**Assigned task 1**
According to the passage on installing git and cloning Legofit, what will the subdirectory called "legofit" contain?
**Assigned task 2**
For each statement, say yes or no as to whether it agrees with the passage on installing git and cloning Legofit, and quote the words that decide it: (a) On Mac or Linux, typing "type git" prints the location of the executable git file. (b) The cd command should be used only after the clone command has been executed. (c) The writer made the directory called distrib by typing "mkdir distrib".

**Extract to read**
§ §

You may have git already. To find out whether you do, type:
type git
On Mac or Linux, this will print the location of the executable git
file. If there is no such file, you’ll get an error message saying
type: git: not found
. In that case, install git:
brew install git
Use git to clone Legofit onto your machine. This step will create a
subdirectory called “legofit”, which will contain the source
code. Before executing the command below, use the cd
command to move
into the directory where you keep source code that other people have
written. I keep such code in a directory called distrib
, which I
originally created by typing mkdir distrib
. Having created such a
directory, move into it by typing
cd distrib
Then clone legofit by typing:
git clone git@github.com:alanrogers/legofit.git legofit
This will create a directory called legofit. Use cd
to move into it.

§ §

**Data for analysis**

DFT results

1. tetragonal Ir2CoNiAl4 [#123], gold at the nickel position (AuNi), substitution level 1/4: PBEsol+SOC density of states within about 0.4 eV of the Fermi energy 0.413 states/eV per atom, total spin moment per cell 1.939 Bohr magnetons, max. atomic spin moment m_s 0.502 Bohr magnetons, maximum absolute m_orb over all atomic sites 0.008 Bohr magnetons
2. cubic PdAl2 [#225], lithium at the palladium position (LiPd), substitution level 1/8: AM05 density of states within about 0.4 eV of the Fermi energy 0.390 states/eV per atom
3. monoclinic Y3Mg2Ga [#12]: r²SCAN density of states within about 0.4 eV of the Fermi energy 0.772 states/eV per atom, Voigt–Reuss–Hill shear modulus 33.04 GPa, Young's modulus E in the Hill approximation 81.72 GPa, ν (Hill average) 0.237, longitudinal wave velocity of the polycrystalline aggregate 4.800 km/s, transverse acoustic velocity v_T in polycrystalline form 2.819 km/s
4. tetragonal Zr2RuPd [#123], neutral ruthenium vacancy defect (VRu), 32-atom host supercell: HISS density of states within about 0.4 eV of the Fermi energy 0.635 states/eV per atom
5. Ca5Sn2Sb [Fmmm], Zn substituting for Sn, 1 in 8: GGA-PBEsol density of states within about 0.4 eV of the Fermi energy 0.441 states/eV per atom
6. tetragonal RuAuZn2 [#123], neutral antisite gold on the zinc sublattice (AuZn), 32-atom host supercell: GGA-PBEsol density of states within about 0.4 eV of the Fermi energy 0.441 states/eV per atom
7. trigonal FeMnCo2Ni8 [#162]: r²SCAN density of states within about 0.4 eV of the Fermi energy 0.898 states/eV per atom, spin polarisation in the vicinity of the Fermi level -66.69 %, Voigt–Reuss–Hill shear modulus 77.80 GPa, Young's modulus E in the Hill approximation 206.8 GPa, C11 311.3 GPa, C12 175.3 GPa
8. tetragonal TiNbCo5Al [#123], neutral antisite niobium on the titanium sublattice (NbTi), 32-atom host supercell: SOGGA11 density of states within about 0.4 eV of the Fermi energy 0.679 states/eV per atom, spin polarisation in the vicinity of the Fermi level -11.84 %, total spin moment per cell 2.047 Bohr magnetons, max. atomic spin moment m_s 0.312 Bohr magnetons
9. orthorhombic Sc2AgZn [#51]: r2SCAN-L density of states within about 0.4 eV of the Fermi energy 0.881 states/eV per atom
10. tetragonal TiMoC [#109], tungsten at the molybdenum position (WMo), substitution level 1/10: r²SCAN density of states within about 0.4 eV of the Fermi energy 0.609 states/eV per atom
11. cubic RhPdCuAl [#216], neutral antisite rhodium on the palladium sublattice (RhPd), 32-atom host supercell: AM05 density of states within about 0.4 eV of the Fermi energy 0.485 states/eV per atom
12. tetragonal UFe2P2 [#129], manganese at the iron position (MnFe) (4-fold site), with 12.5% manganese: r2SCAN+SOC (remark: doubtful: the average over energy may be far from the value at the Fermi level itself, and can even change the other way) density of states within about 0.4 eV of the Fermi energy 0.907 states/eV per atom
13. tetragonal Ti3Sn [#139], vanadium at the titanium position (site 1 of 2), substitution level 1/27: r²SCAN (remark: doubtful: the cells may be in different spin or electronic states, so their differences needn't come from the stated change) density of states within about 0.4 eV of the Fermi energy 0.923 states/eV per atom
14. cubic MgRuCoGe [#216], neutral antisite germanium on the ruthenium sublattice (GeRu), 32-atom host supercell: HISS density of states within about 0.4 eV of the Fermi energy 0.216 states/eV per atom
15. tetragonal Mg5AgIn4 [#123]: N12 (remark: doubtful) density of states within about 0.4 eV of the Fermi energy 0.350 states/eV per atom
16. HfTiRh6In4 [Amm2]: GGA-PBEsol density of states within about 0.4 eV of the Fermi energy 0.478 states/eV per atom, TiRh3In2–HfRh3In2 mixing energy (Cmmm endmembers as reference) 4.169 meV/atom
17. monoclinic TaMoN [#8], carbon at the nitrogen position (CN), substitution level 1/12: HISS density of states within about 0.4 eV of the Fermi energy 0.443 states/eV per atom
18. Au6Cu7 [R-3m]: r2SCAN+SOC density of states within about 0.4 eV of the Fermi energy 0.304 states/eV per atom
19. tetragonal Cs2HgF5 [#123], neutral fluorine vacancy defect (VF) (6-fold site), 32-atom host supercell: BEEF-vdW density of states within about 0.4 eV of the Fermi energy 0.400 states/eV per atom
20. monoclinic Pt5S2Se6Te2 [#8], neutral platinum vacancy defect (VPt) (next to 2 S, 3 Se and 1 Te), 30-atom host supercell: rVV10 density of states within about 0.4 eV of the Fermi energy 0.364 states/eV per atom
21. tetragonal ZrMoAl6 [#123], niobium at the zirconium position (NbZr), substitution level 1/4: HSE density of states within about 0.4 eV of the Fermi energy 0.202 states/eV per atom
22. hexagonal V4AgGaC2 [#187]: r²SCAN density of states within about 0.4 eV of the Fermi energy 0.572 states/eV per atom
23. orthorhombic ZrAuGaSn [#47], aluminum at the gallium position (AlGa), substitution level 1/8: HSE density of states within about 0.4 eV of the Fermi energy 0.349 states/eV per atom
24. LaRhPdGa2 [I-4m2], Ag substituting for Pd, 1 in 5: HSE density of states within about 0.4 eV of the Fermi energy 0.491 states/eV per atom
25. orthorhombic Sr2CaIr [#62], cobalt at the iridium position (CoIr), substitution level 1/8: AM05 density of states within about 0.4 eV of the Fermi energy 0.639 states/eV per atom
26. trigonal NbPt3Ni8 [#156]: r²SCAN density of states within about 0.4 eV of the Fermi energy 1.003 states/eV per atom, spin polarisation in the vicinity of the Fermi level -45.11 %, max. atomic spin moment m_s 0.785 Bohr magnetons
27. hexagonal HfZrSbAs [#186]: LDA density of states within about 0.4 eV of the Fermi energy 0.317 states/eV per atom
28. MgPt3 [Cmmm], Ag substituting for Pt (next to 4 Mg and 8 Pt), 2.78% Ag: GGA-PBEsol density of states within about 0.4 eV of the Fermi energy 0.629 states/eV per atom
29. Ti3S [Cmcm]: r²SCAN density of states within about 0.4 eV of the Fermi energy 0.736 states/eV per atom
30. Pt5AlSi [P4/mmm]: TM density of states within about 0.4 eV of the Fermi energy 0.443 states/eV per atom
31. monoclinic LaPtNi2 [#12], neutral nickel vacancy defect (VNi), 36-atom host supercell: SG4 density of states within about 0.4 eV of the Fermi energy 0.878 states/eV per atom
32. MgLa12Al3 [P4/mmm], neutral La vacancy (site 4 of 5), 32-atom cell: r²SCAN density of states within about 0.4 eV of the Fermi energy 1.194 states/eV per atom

§ §

**Expected output 1**
The source code.

**Expected output 2**
(a) Yes: "On Mac or Linux, this will print the location of the executable git file."
(b) No: "Before executing the command below, use the cd command to move into the directory where you keep source code that other people have written."
(c) Yes: "which I originally created by typing mkdir distrib".